We reiterate our NEUTRAL view on the technology sector. The latest global semiconductor sales in December 2012 grew by 3.8% YoY (or -3.0% MoM) to USD24.7b, closing the year with total sales of $291.6b according to the Semiconductor Industry Association ("SIA"). Although the 2012 sales number was the industry's third highest yearly sales ever, it was lower by 2.7% YoY, weighed down by the prevailing global economic uncertainties. On a separate measure, the book-to-bill ratio for North America-based semiconductor equipment manufacturers has improved to 0.92x in December from 0.79x in November. We are cautiously optimistic on the sector's recovery amid the marginal improvement in both the indicators above. However, we believe the earnings prospects for local tech companies will continue to remain cloudy in the medium term, with a potentially flat top line growth from still sluggish electronics demand coupled with a higher labour cost structure caused by the new minimum wage ruling. Although most of the tech stocks under our coverage are already trading at their respective floor valuations, we reckon that the uncertainties mentioned above will likely cap any upsides for the stocks. There are no changes to all of our tech companies' CY13-CY14 earnings estimates for now. We are reiterating our MARKET PERFORM calls as well as target prices on MPI (TP: RM2.59), JCY (TP: RM0.85), Unisem (TP: RM0.99), Notion (TP: RM0.78), and Kelington (TP: RM0.53). Meanwhile, we are also maintaining our MARKET PERFORM rating on SAM Engineering ("SAM") but with a lower target price of RM2.54 (from RM2.68 previously) after reviewing the group's latest 9MFY13 result.

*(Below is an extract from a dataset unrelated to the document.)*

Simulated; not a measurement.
{"property": "core-level binding energies and their shifts (XPS)", "surface": "bare Cu(111)", "species": "EtI (iodoethane), adsorbed whole. Its I is bonded to 2 Cu of the surface.", "structure_from": "r²SCAN+rVV10 in our DFT code relaxed it, after a search with a learned potential. It's the lowest structure found in which the adsorbate stays whole, and its reactions, which may lead lower, weren't searched for. In that functional it lies at -0.86 eV from the clean slab and the free adsorbate.", "series": ["Core levels after adsorption of ethyl compounds, EtX, on bare Cu(111), changing the head group X", "Core levels after adsorption of EtI on the close-packed faces of bare metals, changing the metal", "Core levels after adsorption of EtI on the metals, nitrides and oxides that meet in selective deposition, changing the surface"], "slab": "The slab was cut from the bulk crystal, with 4 atomic layers. The lowest 2 are held at the bulk's places. Here its cell has 64 Cu, 2 C, I and 5 H in all, on 0.88 nm², which makes 1.14 of the added species per nm².", "definition": "A binding energy is the energy that takes one electron out of that atom's core shell, with the other electrons relaxed and the nuclei held, as in the main line of an X-ray photoelectron spectrum (XPS). It counts from the Fermi level. For a shift from a gas, the clean face's work function is added. A shift is this line less the other, so that a positive one is a higher binding energy. Its initial-state part is the change in the depth of the shell's Kohn–Sham level without a hole, and its final-state part is the rest, which is negative where the hole is better screened. Satellites, multiplets and vibrations are left out.", "method": "Plane-wave PAW DFT in VASP 6.6.1, in r²SCAN, RPBE and PBEsol, all on that one structure, with a cutoff of 450 eV, real-space projectors, Gaussian smearing of 0.15 eV, a shifted 4×4 mesh, and the Coulomb kernel cut off across the vacuum. The PAW files are Cu, C, I and H. Each energy is the difference of two self-consistent total energies, with and without the hole (ΔSCF). The hole is spherical and has no spin, and the rest of the core is frozen. The runs have no spin. The electron goes to the Fermi level. Our own classical correction, for a charge and its mirror image with the calculated dipole, takes out the repulsion of the hole's periodic images. Charges are Bader's, from critic2, and count the hole's own. They're only a rough guide to a shift, since a hole makes its atom's basin swell, and the border between two atoms of one element moves easily. So a species' gain of Bader electrons overstates what the hole draws from the slab, most of all where its atom is bonded to the surface. A bond here is a distance within about 0.4 Å of the sum of two covalent radii.", "scale": "The calculation gives only differences, so each functional is made to match one measured line of each element, which no shift depends on: I 3d5/2 at 627.56 eV in HI gas (as given by Beach, 1985); C 1s at 290.84 eV in CH4 gas (as given by Wang and Chong, 2025); Cu 2p3/2 at 932.7 eV from the Fermi level in copper (as given by the X-Ray Data Booklet).", "known_errors": "Our lab check was on faces of metals, clean and with atoms or small molecules. r²SCAN missed 19 measured shifts of the substrate's own top atoms by 0.07 eV on average, or 20% of their mean size (RPBE by 0.06 eV and PBEsol by 0.06 eV), and by 0.1 at most, and had the right sign in 15 of the 15 of 0.2 eV or more. It missed 34 binding energies by 0.20 eV on average, or 0.05% (RPBE by 0.26 eV and PBEsol by 0.27 eV), and by 0.7 at most. In a change of those from one species or surface to another it missed by 0.29 eV, or 23% of the changes' mean size. That met our own marks. It had no case like this one, with such a species on this sort of substrate, so these values' errors may be larger. In the tests by which we chose the PAW files, r²SCAN's shifts between molecules differed on average from those of all-electron PySCF, whose whole core relaxes, by 0.22 eV for I (4%; 3 molecules; 0.36 eV in the final-state part alone), 0.06 eV for C (1%; 10 molecules; 0.03 eV in the final-state part alone) and 0.09 eV for Cu (16%; 3 molecules; 0.08 eV in the final-state part alone). In tests on Al, Cu or Ru, a line moved by 0.02 eV on average and 0.07 at most with the holes twice as far apart, at the same coverage (6 holes, in PBEsol); by 0.01 eV on average and 0.02 at most with a finer k-mesh (6 holes, in PBEsol); by 0.04 eV on average and 0.14 at most with a cutoff of 600 eV and exact projectors (6 holes, in r²SCAN). At the top of a tall species the holes' distance moved one by 0.11 eV. No thicker slab of a metal was tested. No shift of a surface species from a free molecule was checked against measurements, and such a one also has the error of the face's vacuum level. The lines are for this coverage, and include the field of the species in the other cells. In three PBEsol tests outside metals, a quarter of the coverage moved a line by 0.14 to 0.37 eV, or 14 to 27% of the species' change to the vacuum level. A line also depends on its structure: bonds 0.02 Å shorter moved one molecule's Hf 4f by 0.22 eV.", "substrate": {"about": "Its own lines are of a hole in a supercell of 64 atoms of the bulk crystal, at the slab's calculated lattice. The scales' crystals have lattices of their own, so even a pure metal's line can differ a little from the one that sets its scale.", "binding_energy_eV": {"Cu 2p3/2": {"r²SCAN": 932.8, "RPBE": 932.81, "PBEsol": 932.81}}, "clean_face's_work_function_eV": {"r²SCAN": 4.85, "RPBE": 4.61, "PBEsol": 4.92}, "work_function_with_the_species_in_r²SCAN_eV": 3.7}, "lines": [{"line": "I 3d5/2", "atom": "I1", "which_is": "I in EtI, bonded to C, and to 2 Cu of the surface", "atoms_like_it_with_itself": 1, "bond_lengths_ang": {"C": [2.23], "surface Cu": [2.71, 2.76]}, "height_over_the_clean_face's_outermost_heavy_atom_ang": 2.4, "binding_energy_eV": {"r²SCAN": 620.47, "RPBE": 620.45, "PBEsol": 620.41}, "shifts": [{"from": "free EtI's I bonded to C", "eV": {"r²SCAN": -1.0, "RPBE": -1.29, "PBEsol": -1.06}, "initial-state_part_in_r²SCAN_eV": 2.18, "final-state_part_in_r²SCAN_eV": -3.18}], "in_r²SCAN": {"bader_charge_without_and_with_the_hole_e": [0.03, 0.23], "species'_gain_of_bader_electrons_with_the_hole": 0.8, "correction_for_the_hole's_images_already_included_eV": 0.0}}, {"line": "C 1s", "atom": "C2", "which_is": "C in EtI, bonded to 2 H, C and I", "atoms_like_it_with_itself": 1, "bond_lengths_ang": {"H": [1.09, 1.09], "C": [1.5], "I": [2.23]}, "height_over_the_clean_face's_outermost_heavy_atom_ang": 3.4, "binding_energy_eV": {"r²SCAN": 284.34, "RPBE": 284.31, "PBEsol": 284.39}, "shifts": [{"from": "free EtI's C bonded to 2 H, C and I", "eV": {"r²SCAN": -2.45, "RPBE": -2.59, "PBEsol": -2.35}, "initial-state_part_in_r²SCAN_eV": 1.11, "final-state_part_in_r²SCAN_eV": -3.56}], "in_r²SCAN": {"bader_charge_without_and_with_the_hole_e": [-0.14, -1.11], "species'_gain_of_bader_electrons_with_the_hole": 0.96, "correction_for_the_hole's_images_already_included_eV": -0.01}}, {"line": "C 1s", "atom": "C3", "which_is": "C in EtI, bonded to 3 H and C", "atoms_like_it_with_itself": 1, "bond_lengths_ang": {"H": [1.09, 1.1, 1.1], "C": [1.5]}, "height_over_the_clean_face's_outermost_heavy_atom_ang": 3.5, "binding_energy_eV": {"r²SCAN": 285.13, "RPBE": 285.11, "PBEsol": 285.0}, "shifts": [{"from": "free EtI's C bonded to 3 H and C", "eV": {"r²SCAN": -1.12, "RPBE": -1.32, "PBEsol": -1.18}, "initial-state_part_in_r²SCAN_eV": 1.01, "final-state_part_in_r²SCAN_eV": -2.13}], "in_r²SCAN": {"bader_charge_without_and_with_the_hole_e": [-0.04, -1.11], "species'_gain_of_bader_electrons_with_the_hole": 0.56, "correction_for_the_hole's_images_already_included_eV": -0.09}}, {"line": "Cu 2p3/2", "atom": "Cu4", "which_is": "surface Cu bonded to 9 Cu, and to I of the species", "atoms_like_it_with_itself": 2, "bond_lengths_ang": {"Cu": "2.51 to 2.57", "species I": [2.76]}, "height_over_the_clean_face's_outermost_heavy_atom_ang": 0.0, "binding_energy_eV": {"r²SCAN": 932.71, "RPBE": 932.7, "PBEsol": 932.7}, "shifts": [{"from": "the substrate's own line", "eV": {"r²SCAN": -0.1, "RPBE": -0.11, "PBEsol": -0.11}, "initial-state_part_in_r²SCAN_eV": -0.2, "final-state_part_in_r²SCAN_eV": 0.1}], "in_r²SCAN": {"bader_charge_without_and_with_the_hole_e": [0.03, 0.53], "range_of_the_like_atoms'_initial-state_shifts_from_this_one_eV": [0.0, 0.06], "correction_for_the_hole's_images_already_included_eV": 0.0}}], "agreement_of_the_functionals": {"shifts_whose_sign_they_agree_on": 3, "shifts_whose_sign_they_disagree_on": 0, "other_shifts_within_0.1_eV_of_zero_in_one_or_more": 1, "their_mean_span": "0.18 eV, or 16% of the shifts' mean size"}, "clean_face's_top_atoms'_binding_energies_in_r²SCAN_eV": ["Cu bonded to 9 Cu, 0.0 Å deep: 932.48", "Cu bonded to 12 Cu, 2.0 Å deep: 932.77"], "structure": {"about": "In Å, with z along the outward normal. The atoms with lines are numbered, and the rest of the species and the slab's nearest atoms follow.", "cell_ang": [[10.07, 0.0, 0.0], [-5.035, 8.721, 0.0], [0.0, 0.0, 21.0]], "atoms": ["I1 0.00 0.00 0.00", "C2 -1.87 0.76 0.93", "C3 -2.88 -0.33 1.09", "Cu4 0.45 1.27 -2.41", "H -2.54 -1.11 1.77", "H -3.13 -0.80 0.13", "H -3.81 0.09 1.48", "H -1.52 1.20 1.86", "H -2.17 1.54 0.22", "Cu 1.70 1.97 -4.47", "Cu -0.79 1.97 -4.48", "Cu 1.71 3.44 -2.45", "Cu -0.82 3.45 -2.46", "Cu 2.98 1.25 -2.46", "Cu 0.45 -0.21 -4.47", "Cu -0.83 -0.94 -2.41", "Cu -2.10 1.27 -2.49", "Cu 1.74 -0.95 -2.48", "Cu -3.34 -0.93 -2.46", "Cu -3.34 3.43 -2.45", "Cu 0.46 4.16 -4.48", "Cu -2.05 -0.21 -4.48", "Cu 2.98 -0.20 -4.49"]}, "run_times": ["the ground state of a slab in VASP, in PBEsol and then RPBE and then r²SCAN (72 atoms): 2,106 s on 16 vCPUs (AMD EPYC).", "a core hole of a slab in VASP, in PBEsol and then RPBE and then r²SCAN, 4 runs (72 atoms): 2,266 to 3,350 s each on 16 vCPUs (AMD EPYC)."]}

Global semiconductor sales in December 2012 improved further YoY but declined MoM amid a seasonally muted period. According to the Semiconductor Industry Association, global semiconductor sales in December 2012 continued to grow by 3.8% YoY, led by the strength in the Americas to record at USD24.7b, closing the year with total sales of $291.6b. Although the 2012 sales number was the industry's third highest yearly sales ever, it was lower by 2.7% YoY, weighed down by the prevailing global economic uncertainties. In terms of the regional breakdown, America once again led as the highest sales region for semiconductors (+13.4% YoY) followed by Asia Pacific (+6.7% YoY). Meanwhile, sales in Europe and Japan were down by 5.5% and 11.2% YoY respectively. On a MoM basis, global sales in December 2012 were lower by 3.0%, dragged down by all the regions.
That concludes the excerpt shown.